TEXT BLOCK:
[Start of section]
If a dicarboxylic acid and a diamine are used for component 2, then acid and amine can be added individually or in the form of their salt. Salts of straight-chain .alpha., .omega.-dicarboxylic acids and .alpha., .omega.-diamines can be produced relatively easily. No stoichiometry problems arise when they are used.

In the condensation of the diamines according to (a) with isophthalic acid, with a mixture of isophthalic acid and terephthalic acid, or an aliphatic dicarboxylic acid and with lauric lactam, the mixture of the starting materials, which still contain water, is first subJected to a pressure treatment at elevated temperature. The pressure is subsequently reduced and the water is drawn off during the polycondensation under either inert gas (usually nitrogen) or vacuum.

When diamines and dicarboxylic acids are added individually, the neutralization reaction takes place preferably in the presence of a small amount of water at temperatures at which a stirrable mixture or melt is obtained, whereupon the temperatures are gradually increased. To prevent any loss of amines, precondensation can take place in closed systems under pressure; after reduction of pressure, polycondensation can be continued without pressure or in a vacuum.
[End of section]
EXERCISE PROMPT: According to the text on condensing diamines with dicarboxylic acids, which inert gas is usually used while the water is drawn off during the polycondensation?

SOURCE DATA:
[Start of section]
Surrogate-model predictions (not calculations).

[ML-r²SCAN with HSE06 band edges] tetragonal Zr3SiO8 [I-42m], Al on the Zr site (AlZr) (remark: further charges may be stable): transition level above valence band (+1/0) = 0.83 eV
[ML-HSE06 hybrid DFT] monoclinic Mg3Ra2F10 [C2/m], F vacancy (VF) (remark: further charges may be stable): transition level above valence band (+1/0) = 7.45 eV
[ML-HSE06 hybrid DFT] tetragonal SnCdCu2S4 [I-42m], Mg on the Cu site (MgCu) (remark: further charges may be stable): transition level above valence band (+1/0) = 1.07 eV
[ML-HSE06 hybrid DFT] PbO [Pbcm], Li on Pb's site (remark: further charges may be stable): transition level above valence band (+1/0) = 0.24 eV
[ML-DD-RSH-CAM] trigonal InY4Sr6P9 [P3], P on the Y site (PY) (remark: further charges may be stable): transition level above valence band (+1/0) = 0.61 eV
[ML-r²SCAN with HSE06 band edges] rhombohedral GaCdPS [R3m], In on the Cd site (InCd) (remark: further charges may be stable): transition level above valence band (+1/0) = 2.12 eV
[ML-HSE06 hybrid DFT] Hg2BeTe3 [Cmc21], Nd on Te's site (remark: further charges may be stable; 4f levels left out): transition level above valence band (+1/0) = 0.73 eV
[ML-r²SCAN+rVV10 with HSE06 band edges] monoclinic C7H7LiO4 [P21/c], Cl on the O site (ClO) (remark: further charges may be stable): transition level above valence band (+1/0) = 2.41 eV
[ML-HSE06 hybrid DFT] rhombohedral Sr6CaHfB6O18 [R-3], N on the O site (NO) (remark: further charges may be stable): transition level above valence band (+1/0) = 0.74 eV
[ML-HSE06 hybrid DFT] RbCdCl3 [Pnma], Dy on Cd's site (remark: further charges may be stable; 4f levels left out): transition level above valence band (+1/0) = 4.19 eV
[ML-HSE06 hybrid DFT] rhombohedral Al2O3 [R-3c], Cr on the Al site (CrAl) (remark: further charges may be stable): transition level above valence band (+1/0) = 1.41 eV
[ML-HSE06 hybrid DFT] orthorhombic Cd4OS3 [Pmn21], Cl on the O site (ClO) (remark: further charges may be stable): transition level above valence band (+1/0) = 1.77 eV
[ML-HSE06 hybrid DFT] SrSiN2 [P21/c], C on N's site (remark: further charges may be stable): transition level above valence band (+1/0) = 0.45 eV
[ML-HSE06 hybrid DFT] CaZrP2O8 [I-4m2], Nb on Zr's site (remark: further charges may be stable): transition level above valence band (+1/0) = 3.21 eV
[ML-DD-RSH-CAM] triclinic Zr3PoSe8 [P-1], Se vacancy (VSe) (remark: further charges may be stable): transition level above valence band (+1/0) = 0.82 eV
[ML-r²SCAN with HSE06 band edges] orthorhombic SbAlO3 [Pccm], Co on the O site (CoO) (remark: further charges may be stable): transition level above valence band (+1/0) = 1.87 eV
[ML-HSE06 hybrid DFT] monoclinic Ga4NaCs2Sb2AsO13 [P21/m], Ba on the Cs site (BaCs) (remark: further charges may be stable): transition level above valence band (+1/0) = 3.57 eV
[ML-r²SCAN with HSE06 band edges] Sb2O3 [Pccn], Si on O's site (remark: further charges may be stable): transition level above valence band (+1/0) = 1.71 eV
[ML-r²SCAN with HSE06 band edges] In2S3 [I41/amd], O on S's site (remark: further charges may be stable): transition level above valence band (+1/0) = 0.25 eV
[ML-HSE06 hybrid DFT] orthorhombic CuZn2Nd2RbS6 [Cmcm], Co on the Cu site (CoCu) (remark: further charges may be stable; 4f levels left out): transition level above valence band (+1/0) = 1.39 eV
[ML-HSE06 hybrid DFT] tetragonal SnBeCu2S4 [I-42m], Mn on the Sn site (MnSn) (remark: further charges may be stable): transition level above valence band (+1/0) = 0.01 eV
[ML-HSE06 hybrid DFT] BaCuSi2AsP4 [P212121], Ba vacancy (remark: further charges may be stable): transition level above valence band (+1/0) = 0.02 eV
[ML-HSE06 hybrid DFT] IrSbTe [Pbca], Sb vacancy (remark: further charges may be stable): transition level above valence band (+1/0) = 0.58 eV
[ML-r²SCAN with HSE06 band edges] Mg8O7(O2) [R-3m], F on O's site (remark: further charges may be stable): transition level above valence band (+1/0) = 4.65 eV
[ML-HSE06 hybrid DFT] tetragonal SnS2 [P42/nmc], N on the S site (NS) (remark: further charges may be stable): transition level above valence band (+1/0) = 0.89 eV
[ML-DD-RSH-CAM] trigonal SiO2 [P3221], interstitial Ca atom (Ca_i) (remark: further charges may be stable): transition level above valence band (+1/0) = 8.46 eV
[ML-DD-RSH-CAM] orthorhombic CdSiAsP [I212121], As vacancy (VAs) (remark: further charges may be stable): transition level above valence band (+1/0) = 0.58 eV
[ML-DD-RSH-CAM] tetragonal VGaZn2N4 [I-4], Ga on the Zn site (Ga_Zn) (remark: further charges may be stable): transition level above valence band (+1/0) = 2.51 eV
[ML-HSE06 hybrid DFT] trigonal TaSnCrO6 [P-31c], N on the O site (NO) (remark: further charges may be stable): transition level above valence band (+1/0) = 0.89 eV
[ML-HSE06 hybrid DFT] monoclinic Bi2AgSe3Cl [P21/m], In on the Se site (InSe) (remark: further charges may be stable): transition level above valence band (+1/0) = 0.83 eV
[ML-DD-RSH-CAM] monoclinic W2InZnO8 [C2/c], O vacancy (VO) (remark: further charges may be stable): transition level above valence band (+1/0) = 1.30 eV
[ML-HSE06 hybrid DFT] hexagonal AlCuO2 [P63/mmc], Hf on the Cu site (HfCu) (remark: further charges may be stable): transition level above valence band (+1/0) = 2.70 eV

Approximate values from a learned model for possibly hypothetical materials (not first-principles results).

| Compound | Symmetry | System | Theory | Remark | Formation energy E_f of the defect with charge +2 for a Fermi level at the top of the valence band [eV] |
|---|---|---|---|---|---|
| YLu3O6 | Ibam, No. 72 | Va_Y center, growth conditions most conducive to defect formation | ML-r2SCAN with HSE06 band edges | further charges may be stable | 4.69 |
| ordered ZnTe0.5Se0.5 | R3m, No. 160 | Se_i center, growth conditions most conducive to defect formation | ML-r2SCAN+rVV10 with HSE06 band edges | further charges may be stable | 2.87 |
| ordered Ga0.25Al0.75P | P-43m, No. 215 | P_Ga center, growth conditions most conducive to defect formation | ML-r2SCAN with HSE06 band edges | further charges may be stable | -0.65 |
| Cd2Ni3O8 | C2/m, No. 12 | Cd_Ni center, growth conditions most conducive to defect formation | ML-r2SCAN with HSE06 band edges | further charges may be stable | 3.29 |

Ca3VN3(010) with a Hf(0001) overlayer by ML-r²SCAN+rVV10 with HSE06 band edges (remark: this method failed a lab check) => electron barrier 0.44 eV
Au2O3(100)/MnSe(100) stack by ML-r²SCAN+rVV10 with HSE06 band edges => valence offset (film less substrate) -0.99 eV
RbAlCl4 in Pnma, #62 by ML-r²SCAN+rVV10 => hole mass 5.3 m_e
Cs2NbI5Br in I4mm, #107 by ML-r²SCAN+rVV10 => estimated band gap 0.34 eV
Ca6Mn3IrO14 in Amm2 by ML-hybrid DFT (HSE06) => estimated band gap 0.36 eV
PtS(101) with a Co2FeAl(111) overlayer by ML-r²SCAN+rVV10 with HSE06 band edges (remark: this method failed a lab check) => electron barrier 0.74 eV
Tl2Pt2S5 in C2/c, #15 by ML-r²SCAN+rVV10 (remark: without LO-TO splitting) => highest zone-center phonon frequency 375 cm⁻¹
Tl8Ru8O27 in P-4m2 by ML-DFT (r2SCAN) => formation energy -1.03 eV per atom
Ba2AlSbS5 in Pnma, #62 by ML-r²SCAN+rVV10 => formation energy -1.67 eV per atom
Sr6Sc4InSn2Pt in R3m, #160 by ML-DFT (r2SCAN) => estimated band gap 0.00 eV
Cr3CoAs4 in Pm, #6 by ML-DFT (r2SCAN) => plasma frequency 2.23 eV
YInO3/BiLuO3 interface grown on PrScO3(001) by an ML model of a dielectric-dependent hybrid + SOC (remark: this method failed a lab check) => hole barrier from the first layer into the second -0.91 eV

Fe3Sb2O4Br4 [Cmce], Br vacancy | ML-r2SCAN+rVV10 with HSE06 band edges (remark: further charges may be stable) | donor level (0/+1) above E_v: 1.91 eV
ordered Ga0.25Al0.75N [Pm], Si dopant on an Al site | ML-hybrid DFT (HSE06) (remark: further charges may be stable) | donor level (0/+1) above E_v: 4.91 eV
MoSeS [P-6m2], In on Se's site | ML-hybrid DFT (HSE06) (remark: further charges may be stable) | donor level (0/+1) above E_v: 0.28 eV
NbS3 [P21/c], As dopant on a S site | ML-r2SCAN+rVV10 with HSE06 band edges (remark: further charges may be stable) | donor level (0/+1) above E_v: 0.45 eV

Y2MgCd3As2Se4 in Cmc21 by ML-r2SCAN+rVV10 -> E_coh 3.83 eV atom⁻¹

| formula | symmetry | theory | direct absorption at 589 nm [per μm] |
|---|---|---|---|
| rhombohedral TiHSeI | R3m | ML-r2SCAN+rVV10 shifted to the HSE06 gap | 3 |
| Nb2Ir2GaBi | I-42d | ML-r2SCAN shifted to the HSE06 gap | 20 |
| monoclinic Na2Li8U2W2O19 | P2_1 | ML-r2SCAN shifted to the HSE06 gap | 0 |
| triclinic C20H12Ge3La2O12 | P-1 | ML-r2SCAN+rVV10 shifted to the HSE06 gap | 0 |
| BaSr7Ti6O24 | P1 | ML-r2SCAN shifted to the HSE06 gap | 0 |
| SrP2O6 | P-31m | ML-r2SCAN shifted to the HSE06 gap | 0 |
| cubic LiMgIrH6 | P-43m | ML-r2SCAN shifted to the HSE06 gap | 0 |
| MgAg2MoF8 | P2/m | ML-r2SCAN+U shifted to the HSE06 gap | 1 |
| C22H32Na2O16 | P-1 | ML-r2SCAN+rVV10 shifted to the HSE06 gap | 0 |
| orthorhombic GdAuTi2O6 | Pmc2_1 | ML-r2SCAN shifted to the HSE06 gap | 0 |
| rhombohedral BaCS2 | R-3m | ML-r2SCAN shifted to the HSE06 gap | 0 |
| BaAuYS3 | Cmcm | ML-r2SCAN+rVV10 shifted to the HSE06 gap | 0 |
| CdC10O2H8Br2 | Cmmm | ML-r2SCAN+rVV10 shifted to the HSE06 gap | 0 |
| trigonal Cs4Sr2ZnNiF12 | P3m1 | ML-r2SCAN+U shifted to the HSE06 gap | 0 |
| monoclinic K3Ca2PaO6 | C2/m | ML-r2SCAN shifted to the HSE06 gap | 0 |
| triclinic FrCu6F12 | P1 | ML-r2SCAN shifted to the HSE06 gap | 0 |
Predictions of a model fitted to DFT:

RbK3Sn4S6 (space group P312) | ML-DD-r2SCANH with spin-orbit coupling | estimated band-gap energy 2.31 eV
PtTe2Cl6 (space group P-1) | ML-HSE06 with spin-orbit coupling | estimated band-gap energy 2.42 eV
Li18Np2Al3H24 (space group P-3m1, No. 164) | ML-HSE06 | estimated band-gap energy 0.04 eV
Be2PdO3 (space group P42/mmc) | ML-DD-RSH-CAM with spin-orbit coupling | estimated band-gap energy 3.54 eV
YbMg8V3O12 (space group P-3m1, No. 164) | ML-GW (G₀W₀@r2SCAN) | estimated band-gap energy 1.70 eV
Mg3Sn2Ge5O17 (space group C2) | ML-HSE06+D3 | estimated band-gap energy 4.62 eV
ordered In0.5Al0.5Se (space group I-42d, No. 122) | ML-HSE06 | estimated band-gap energy 1.79 eV
MnCo2Bi5Te2Au (space group P1) | ML-HSE06 | estimated band-gap energy 0.00 eV
Sr3ErCuMo6W2O20 (space group P-1, No. 2) | ML-HSE06 (remark: 4f levels left out) | estimated band-gap energy 1.72 eV
Ca3Mo2O9 (space group R-3c, No. 167) | ML-HSE06 | estimated band-gap energy 4.13 eV
Mg2P2O6 (space group C2/m) | ML-HSE06 | estimated band-gap energy 6.94 eV
AuSiSb2 (space group I-42d) | ML-HSE06+D3 | estimated band-gap energy 0.00 eV
NaLi3Nb4O12 (space group P422, No. 89) | ML-HSE06 | estimated band-gap energy 4.09 eV
In3AsP2 (space group Cc, No. 9) | ML-DD-r2SCANH with spin-orbit coupling | estimated band-gap energy 1.05 eV
Ba2Tb12GaSi3Br19 (space group Imm2, No. 44) | ML-HSE06 (remark: 4f levels left out) | estimated band-gap energy 0.17 eV
KSrScCl6 (space group P-31c, No. 163) | ML-HSE06 | estimated band-gap energy 5.83 eV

Task: estimate the ML-DFT (r2SCAN) result for tetragonal Ta₄VS in P4/mcc.
Answer: constant-volume specific heat capacity at 298 K 0.172 kJ/(kg K)

Task: estimate the ML-r2SCAN+rVV10 result for monoclinic Co₈Sb₄AsP₃ in Pc.
Answer: constant-volume specific heat capacity at 298 K 0.318 kJ/(kg K)

Q: What does ML-DFT (r2SCAN) give for tetragonal LaSm₂Mg₂TiSi₂As in I4̄m2?
A: The constant-volume specific heat capacity at 298 K is 0.312 kJ/(kg K).

Task: estimate the ML-r2SCAN+U result for monoclinic MnB₄O₇ in P2₁/m.
Answer: constant-volume specific heat capacity at 298 K 0.724 kJ/(kg K)

Task: estimate the ML-r2SCAN+U result for Li2HgCl4 in C2/c.
Answer: constant-volume specific heat capacity at 298 K 0.450 kJ/(kg K)

Task: estimate the ML-DFT (r2SCAN) result for orthorhombic Na₆Cd₄BiBO₁₂ in Amm2.
Answer: constant-volume specific heat capacity at 298 K 0.491 kJ/(kg K)

Task: estimate the ML-r2SCAN+U result for Na4AlPtO6 in C2.
Answer: constant-volume specific heat capacity at 298 K 0.561 kJ/(kg K)

Task: estimate the ML-DFT (r2SCAN) result for orthorhombic SRuP in Pnma.
Answer: constant-volume specific heat capacity at 298 K 0.379 kJ/(kg K)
{"compound": "BaZrGe3O9", "space_group": "P-6c2", "method": "ML-HSE06", "ε∞": 2.97}
{"compound": "amorphous silicon calcium zirconium oxynitride (Ca/(Si+Ca+Zr) = 0.07, Zr/(Si+Ca+Zr) = 0.05, N/(N+O) = 0.44)", "method": "ML-r²SCAN with HSE06's shift", "remark": "a learned potential made the glass; this method failed a lab check", "estimated Tauc gap [eV]": 4.18}
{"compound": "amorphous Hf0.57Te0.43", "method": "ML-r²SCAN+rVV10", "remark": "a learned potential made the glass", "per-atom formation energy [eV per atom]": -0.53}
{"compound": "tetragonal ThOTe(001)/orthorhombic BaTiO3(010)", "method": "ML-r²SCAN+rVV10", "remark": "this method failed a lab check", "interface separation energy [J/m²]": 0.40}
Within ML-r2SCAN+rVV10, RuAl(110) on PbF2(111) (fluorite structure) (remark: this method failed a lab check) is found to have an interfacial work of separation of 0.9 J m-2.
Sr3Se2S in P-3m1 was studied in ML-HSE06, where its estimated bandgap energy equals 3.1 eV.
Within ML-r2SCAN with HSE06's shift, amorphous silicon strontium oxynitride (Si0.94Sr0.06O1.225N0.476) (remark: a learned potential made the glass; this method failed a lab check) is found to have an estimated optical band gap E_g from the Tauc plot of 5.5 eV.
ordered Na0.5Li0.5VCrO6 in No. 12 was studied in ML-r2SCAN+rVV10, where its bulk modulus K equals 44 GPa.
Within ML-r2SCAN, intermetallic La2NiRhZn4 in No. 38 is found to have a plasma frequency ω_p of 3.7 eV.
Within ML-r2SCAN, Ce(SeH)2Cl in No. 11 is found to have a formation enthalpy of -1.2 eV/atom.
Within ML-r2SCAN, Pb3Ru on amorphous Al2O3 (remark: a learned potential made the glass; this method failed a lab check) is found to have a WF_eff of 4.1 eV.
intermetallic Co5Pt4 in No. 139 was studied in ML-r2SCAN, where its G equals 90 GPa.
[End of section]
YOUR RESPONSE: Nitrogen